That’s odd…for me, the money thing has never been a problem. It was successfully getting a girl to agree to a date that causes the problems. Oh well, carry on.

[Moderator Hat: ON]

This thread is being moved to IMHO at the OP’s request (and because I agree).


David B, SDMB Great Debates Moderator

[Moderator Hat: OFF]

I try to always carry enough money with me to pay at least my own way. Or a token amount toward it. Or (being a poor college student) warn whoever it is that I have no money and he is paying.

When I can I will pay. I will quickly and gleefully snatch the check away and refuse to give it back. I like to, I like having money and being able to treat friends. When I can’t pay, I will mooch, and be upfront about it.
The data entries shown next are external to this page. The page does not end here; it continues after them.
Estimated by a model fitted to DFT

{"formula": "orthorhombic Y₄C₅(110)/β′-NbRu(110)", "xc": "ML-r²SCAN+rVV10", "work of separation [J/m^2]": 3.1}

Machine-learning estimates, not calculations

With surrogate HSE06, we obtain for Ag on Ga's site next to C on N's site in wurtzite GaN (space group P63mc) (remark: shallow levels aren't counted) a transition level below conduction band (+4/+3) of 2.59 eV. Calculations on Be on Hf's site next to interstitial C in monoclinic HfO2 (space group P21/c) with surrogate HSE06 (remark: shallow levels aren't counted) yield a transition level below conduction band (0/-1) of 1.81 eV. With ML-predicted HSE06, we obtain for a vacancy of O next to interstitial N in monoclinic ZrO2 (space group P21/c) (remark: shallow levels aren't counted) a transition level below conduction band (+3/+1) of 3.43 eV. With ML-HSE06, we obtain for the In–Te complex (In_{Ge}–Te_{O}) in rutile germanium oxide (space group #136) (remark: shallow levels aren't counted) a transition level below conduction band (+3/+1) of 2.76 eV. With ML-predicted HSE06, we obtain for the In–Mn complex (In_{C}–Mn_{Si}) in 4H-carborundum (remark: shallow levels aren't counted) a transition level below conduction band (-1/-2) of 0.46 eV.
Machine-learning estimates, not calculations

* hexagonal La2O3 (space group P-3m1), Sc on La's site next to a vacancy of La: estimated HSE06 binding energy of the complex for (Sc_La–V_La)³⁻ formed from Sc_La⁰ + V_La³⁻ (positive = bound) 0.2 eV
* c-In₂O₃, C dopant on an O site next to interstitial Cr (C_O–Crᵢ): ML-predicted HSE06 binding energy of the complex for (C_O–Crᵢ)⁴⁺ formed from C_O²⁺ + Crᵢ²⁺ (positive = bound) 0.29 eV
* ordered Si₀.₅Ge₀.₅ (space group F-43m), Alᵢ diffusion, ordered zinc-blende, charge state +3: ML-predicted HSE06 migration barrier 1.12 eV
* SiC (space group P6₃mc), vacancy-assisted diffusion of substitutional F on C sites, 4H, charge state -1: ML-predicted r2SCAN migration barrier 3.78 eV
* ferroelectric orthorhombic HfO₂, Nb dopant on a Hf site next to interstitial F (Nb_Hf–Fᵢ): estimated HSE06 (remark: shallow levels aren't counted) (4-/5-) thermodynamic transition level above the valence band edge 5.92 eV
* wurtzite AlN, Be dopant on an Al site next to a Te dopant on a N site (BeAl–TeN): estimated HSE06 (remark: shallow levels aren't counted) (1+/0) thermodynamic transition level above the valence band edge 1.41 eV
* rhombohedral LaAlO₃ (space group R-3c), N dopant on an O site next to a Ta dopant on a La site (NO–TaLa): estimated HSE06 binding energy of the complex for neutral defects (positive = bound) 3.25 eV
* beta-Ga₂O₃ (space group C2/m), Sc dopant on a Ga site next to the O vacancy (ScGa–VO): ML-predicted HSE06 binding energy of the complex for neutral defects (positive = bound) -0.17 eV
* diamond cubic Si (space group Fd-3m), substitutional C impurity next to a substitutional Sc impurity (CSi–ScSi): ML-estimated HSE06 binding energy of the complex for (C_Si–Sc_Si)⁰ formed from C_Si⁰ + Sc_Si⁰ (positive = bound) 0.91 eV
* ZB GaAs, Mn dopant on a Ga site next to a Te dopant on an As site (MnGa–TeAs): ML-estimated HSE06 (remark: shallow levels aren't counted) (1+/0) thermodynamic transition level above the valence band edge 0.09 eV
* Y3Al5O12 (space group Ia-3d), Ru migration by the interstitial mechanism, garnet, charge +4: surrogate HSE06 migration barrier 1.51 eV
* 2H-MoS₂, Nb dopant on a Mo site next to a Si dopant on a Mo site (NbMo–SiMo): ML-predicted HSE06 (remark: shallow levels aren't counted) (2-/3-) thermodynamic transition level above the valence band edge 1.26 eV
* α-quartz SiO2 (space group P3221), Fe on Si's site next to interstitial Cu: ML-HSE06 binding energy of the complex for (Fe_Si–Cuᵢ)⁰ formed from Fe_Si¹⁻ + Cuᵢ¹⁺ (positive = bound) 1.55 eV
* corundum (Al₂O₃), Ga dopant on an O site next to a Ti dopant on an Al site (GaO–TiAl): estimated HSE06 (remark: shallow levels aren't counted) (0/1-) thermodynamic transition level above the valence band edge 4.95 eV
* monoclinic ZrO₂, interstitial Co next to interstitial Ni (Coᵢ–Niᵢ): estimated HSE06 binding energy of the complex for Fermi level at the host's own trapped hole's level (positive = bound) -1.6 eV
* HfZrO4 (space group Pc), Ga on O's site next to interstitial Na, an ordered alloy: surrogate HSE06 binding energy of the complex for Fermi level at the host's own trapped hole's level (positive = bound) -0.4 eV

I had a friend who would seriously wine and dine me, way beyond what I could finacially handle and I warned him that if he simply wanted me to come to a fancy dinner with him I’d be happy to dress appropriately and behave nicely, but that was the extent of my obligation. (Actually, with me, that’s a big leap…I’m not the most dignified of people. “Ladylike” is a costume I wear.)

Anyway, my basic rule, when all other things are equal, is that the first person to get the check can pay it. And I’m fast.

Here is another answer that is based on experience. My exhubby was CHEAP! Therefore to prevent myself from falling victim to another cheapskate who is a terrible provider I demand that the guy pay for most of the dates. I will treat for some of the dates, and on those I am not cheap and will actually spend about the same amount as the guy.